Fort Stewart, GA Image 1
    Fort Stewart, GA Image 2

    Fort Stewart, GA History

    Fort Stewart was established in 1940 as an anti-aircraft artillery training center. The post was named after American Revolution hero General Daniel Stewart, veteran of both the War of Independence and the War of 1812. Fort Stewart was surveyed and built in 1940, when war in Europe threatened to draw the US in.

    The new post quickly became home for the Anti-Aircraft Artillery Training Center, and named Camp Stewart. Early exercises were with wooden mock-ups of targets, and in some cases guns, as material was in short supply. Once guns, ammunition, and targets were available, live-fire exercises commenced, originally off post, as ranges were not completed. In the fall of 1941 the Army conducted the Carolina Maneuvers, a series of field exercises with about 350,000 troops, including Stewart anti-aircraft units. Overall the maneuvers were a success, giving Army planners much needed insight into the state of readiness. Stewart units, mostly activated National Guard, looked forward to the end of their tour, but were instead some of the first troops ready for deployment when the attack on Pearl Harbor drew the US into World War II.
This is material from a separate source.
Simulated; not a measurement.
{"formula": "Sc3Hf2N4", "space_group": "C2/m", "property": "relaxed structure and formation energy", "method": {"name": "r²SCAN", "program": "dft", "known_error": "On compounds other than oxides and halides in our tests, it missed measured formation enthalpies by 0.06 eV per atom and volumes by 1.6% on average. Its competing phases and elements may have used one too. Put on one zero, their energies agreed within 0.13 meV per atom in nine of ten, but about one magnetic run in fifty ended in another state."}, "notes": ["A learned potential took the relaxation's first steps, and DFT finished it. No distortion of lower symmetry was looked for, except any that an order of spins or orbitals brings, so the crystal may be unstable against one.", "The values with spin–orbit coupling rest on a further run, with no atom moved. All the others leave it out.", "The hull is built from a list of measured and predicted phases of these elements, in the same method. Most of those were relaxed by a learned potential and then loosely by DFT, which in a few left the potential's cell as it was.", "In our tests the cohesive energies of 22 transition metals missed by 0.4 eV per atom on average, and a compound carries its elements' errors in proportion.", "The states at the Fermi level are averaged over about 0.1 eV.", "A label such as Sc1 counts that element's sites, in the structure's order.", "The formation energy is relative to hcp Sc (ferromagnetic in r²SCAN, unlike the real metal; the moments lower it by about 40 meV per atom), hcp Hf and N₂ molecules.", "Our list of phases has no other structure of this formula, so none was compared."], "structure": {"cell": {"a": 10.629, "b": 3.216, "c": 7.821, "beta": 120.38}, "sites": [["Sc", "2a", 0, 0, 0], ["Sc", "4i", 0.2045, 0, 0.8069], ["Hf", "4i", 0.3953, 0, 0.6099], ["N", "4i", 0.1993, 0, 0.3011], ["N", "4i", 0.4023, 0, 0.1045]], "relaxed_in": "r²SCAN", "before_relaxation": {"source": "a calculated one from the Alexandria database", "space_group": "C2/m", "cell": {"a": 10.661, "b": 3.23, "c": 7.854, "beta": 120.31}, "sites": [["Sc", "2a", 0, 0, 0], ["Sc", "4i", 0.2047, 0, 0.8079], ["Hf", "4i", 0.3955, 0, 0.6108], ["N", "4i", 0.1996, 0, 0.3026], ["N", "4i", 0.4021, 0, 0.105]]}}, "values": {"formation_energy_eV_per_atom": -1.868, "energy_above_hull_meV_per_atom": 76, "cohesive_energy_eV_per_atom": 6.75, "band_gap_eV": 0.0, "states_at_fermi_level_per_eV_per_atom": 0.31, "unenhanced_sommerfeld_coefficient_mJ_per_K2_per_mol_of_atoms": 0.73, "density_g_per_cm3": 7.89, "volume_Å3_per_atom": 12.81, "magnetic_order": "none", "formation_energy_with_spin_orbit_eV_per_atom": -1.869, "band_gap_with_spin_orbit_eV": 0.0, "states_at_fermi_level_with_spin_orbit_per_eV_per_atom": 0.31, "dimensions_of_bonding": 3, "is_polar": false, "nearest_neighbours_Å": {"Hf–N": 2.18, "Sc–N": 2.21}, "neighbours": {"Sc1": "6 N (2 at 2.23 and 4 at 2.28 Å), 4 Hf at 3.11 Å and 8 Sc (4 at 3.15, 2 at 3.21 and 2 at 3.22 Å) [ScN₆ octahedron]", "Sc2": "5 N (1 at 2.21, 2 at 2.27 and 2 at 2.28 Å), 5 Hf (1 at 3.11, 2 at 3.26 and 2 at 3.29 Å) and 7 Sc at 3.11 to 3.22 Å", "Hf": "4 N (1 at 2.18, 2 at 2.19 and 1 at 2.25 Å), 7 Sc (3 at 3.11, 2 at 3.26 and 2 at 3.29 Å) and 5 Hf (2 at 3.12, 2 at 3.22 and 1 at 3.43 Å)", "N1": "3 Hf (2 at 2.19 and 1 at 2.25 Å) and 3 Sc (1 at 2.23 and 2 at 2.28 Å)", "N2": "1 Hf at 2.18 Å and 5 Sc (1 at 2.21, 2 at 2.27 and 2 at 2.28 Å)"}, "lowest_mixture_of_other_formulas": [{"formula": "Sc5HfN6", "space_group": "C2/m", "share_of_atoms": 0.8, "formation_energy_eV_per_atom": -2.196, "structure_is_from": "Alexandria"}, {"formula": "Hf3N", "space_group": "P6_322", "share_of_atoms": 0.148, "formation_energy_eV_per_atom": -1.051, "structure_is_from": "Alexandria"}, {"formula": "Hf6N", "space_group": "P-31c", "share_of_atoms": 0.052, "formation_energy_eV_per_atom": -0.611, "structure_is_from": "OQMD"}], "energy_above_that_mixture_meV_per_atom": 76}, "notes_on_the_results": {"notes": ["No lower state came from starting with parallel or opposed spins."]}, "run_times": {"relaxation_and_ground_state": ["The learned potential PET-MAD, first guess at the structure, which DFT may not use (9 atoms): 13 s on 4 vCPUs (AMD EPYC).", "r²SCAN single point, 5 runs (9 atoms): from 11 s (300 k-points, light settings) to 16 s (108 k-points, spin-polarised) on 4 vCPUs (AMD EPYC), summing to 65 s.", "r²SCAN single point, 9 runs: from 9 s (9 atoms, 288 k-points, spin-polarised, light settings) to 25 s (18 atoms, 200 k-points, spin-polarised, light settings) on 16 vCPUs (AMD EPYC), summing to 2.1 min.", "r²SCAN relaxation (9 atoms, 400 k-points, 5 steps): 14 s on 16 vCPUs (AMD EPYC).", "r²SCAN single point with band energies (9 atoms, 400 k-points, bands at 482 k-points): 13 s on 16 vCPUs (AMD EPYC).", "r²SCAN single point with density of states (9 atoms, 180 k-points, 1,440-point k-mesh for the density of states): 10 s on 16 vCPUs (AMD EPYC).", "r²SCAN+SOC single point with density of states (9 atoms, 180 k-points, 1,440-point k-mesh for the density of states): 31 s on 16 vCPUs (AMD EPYC).", "Together these used 57 vCPU-minutes."]}}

    Suddenly supplies were available, along with new guns, plenty of ammunition, and new range areas. WASP (Women Airforce Service Pilots) fliers were soon available to tow live-fire targets, and shortly Stewart's AA crews were deployed to various overseas theaters. In time the WASP-towed targets were replaced with radio-controlled targets, as industrial aircraft production came up to speed. By 1943, Stewart was also being used as a POW camp for Italian and German soldiers, who were employed as laborers at the fort and on local farms to cover labor shortages.

    At the end of the war, the post became a demobilization and separation center, then deactivated, with only two officers, ten enlisted men, and fifty civilian employees. Camp Stewart was used by the Georgia National Guard, but otherwise abandoned.

    With the onset of the Korean War, Stewart came back to life, when it was redesignated as the Army's 3rd Artillery Anti-Aircraft Training Center, the post repaired, rebuilt, and upgraded. AA training commence again and units deployed to Korea. In 1956, after the end of the Korean conflict, Camp Stewart was redesignated Fort Stewart, and in 1959 the training center shifted to armor and artillery training, the Army observing that most anti-aircraft was now missile based. In 1961 Fort Stewart was facing a possible closure, with Congressional budget concerns looking at the expected declining need for the post's training. However, quite suddenly, Fort Stewart was one of the most important power projection bases in the Army, as the 1st Armored Division was ordered to post and staged for action as part of the Cuban Missile Crisis. This crisis was defused, however, and Fort Stewart soon after hosted US President John F. Kennedy as he inspected the 1st Armored Division in the after-crisis.

    The tense international situation kept Fort Stewart active, as the Vietnam War created a demand for helicopter pilots; now instead of training to shoot down aircraft, Stewart was training to fly. In 1967 the Air Force deactivated nearby Hunter Field, and the Army took possession. The airfield is now part of the Fort Stewart complex, and integral in housing and supplying aircraft and crew for troop transportation overseas.

    With the US extraction from Vietnam Fort Stewart's activity level dropped back, once again mainly used by National Guard for two years, until in 1974 the fort gained a Ranger battalion and the 24th Infantry. The fort's large area and integrated air field made excellent training areas, and Fort Stewart has had a stable unit presence since the mid-1970s. In 1996 the 3rd Infantry Division was activated at Fort Stewart, which houses the unit to this day.

    In the 1990s and 21st century, Fort Stewart demonstrated its power projection capabilities by sending units to the Gulf War and the Iraq and Afghanistan theaters repeatedly.
    Currently, the post is used as a training facility for field artillery, helicopter gunnery, tank, and small arms training, and plays an integral role in the support of assigned, attached and tenant activities and units.